Peter Calthorpe's Self-Driving Car Dissent

The founder of New Urbanism takes his autonomous vehicle skepticism, and ideas for other solutions to congestion, to the pages of the New York Times.

1 minute read

November 5, 2018, 10:00 AM PST

By James Brasuell @CasualBrasuell


Automated Vehicles

posteriori / Shutterstock

"Peter Calthorpe thinks Silicon Valley has it all wrong," writes John Markoff for the New York Times. "He rejects the ideas of tech industry visionaries who say personal autonomous vehicles will soon be the solution to urban problems like traffic congestion."

Calthorpe, famous in planning circles as one of the founders of New Urbanism, is adding his voice to a growing chorus of skepticism on the likelihood that self-driving cars are capable of delivering some of the benefits promised by boosters of the technology.
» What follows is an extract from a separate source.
First-principles data

Within rVV10, ScCaSe₂ (R3̄m) is found to have a volume of 23.4 Å³/atom. Within PET-OMat-S (machine-learned potential), AlBP₂ (Pmn2₁) (uniaxial [100] strain of +2.25%) is found to have a volume of 16.1 Å³/atom. Within HSEsol, IrB (P4/nmm) is found to have a volume of 10.4 Å³/atom. Within hybrid DFT (HSE06), Mo₅TiSb₂ (P4̄m2) is found to have a volume of 16.2 Å³/atom. Within HSEsol, Ru₂TbB₂ (I4/mmm) is found to have a volume of 14.4 Å³/atom. Ga₂MnBaGe (P4/mmm) was studied in DFT (PBEsol), where its volume equals 20.3 Å³/atom. Ga₃Al₃P₄As₂ (P3m1) was studied in DFT-LDA, where its volume equals 20.6 Å³/atom. GaCo₂Nb₂Sb (I4̄2d) was studied in vdW-DF2, where its volume equals 17.9 Å³/atom. Within DFT (r2SCAN), AcRhH6 (R-3m) (-1% biaxial strain in the (0001) plane) is found to have a volume of 10.0 Å³/atom. ordered TlAuSe₀.₅Te₀.₂₅S₀.₂₅ (Imm2) was studied in vdW-DF3-opt1, where its volume equals 28.0 Å³/atom. Within PET-OMat-S (machine-learned potential), InAuPt₂ (P4/mmm) is found to have a volume of 17.2 Å³/atom. Within DFT (r2SCAN), rutile-type RuO₂ (under biaxial strain of +1.5% in the (110) plane) is found to have a volume of 10.6 Å³/atom. Experiment gives unstrained RuO2 (P42/mnm) a volume of 10.45 Å³/atom (diffraction). Within MACE-MPA-0 (machine-learned potential), RhAlMo₂ (I4/mmm) is found to have a volume of 14.7 Å³/atom. VMgI₄ (R3̄m) was studied in HSE06+D3(BJ), where its volume equals 31.3 Å³/atom. Within LAK, Zn₂Au₂LaB (P4/mmm) is found to have a volume of 19.0 Å³/atom. WSc₅YO₁₂ (P1) (under biaxial strain of +1% in the (001) plane) was studied in PET-OMAD-S (machine-learned potential), where its volume equals 11.7 Å³/atom.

“One thing is certain: Zero- or single-occupant vehicles,” even ones that can drive themselves, “are a bad thing,” he and the transportation planner Jerry Walters wrote in an article last year in Urban Land, an urban planning journal. “They cause congestion, eat up energy, exacerbate sprawl and emit more carbon per passenger-mile.”

Instead of a self-driving car status quo that merely exacerbates the current auto-congested status quo, Calthorpe is promoting ideas, explained in more detail in the article, that evolve the concept of transit oriented development.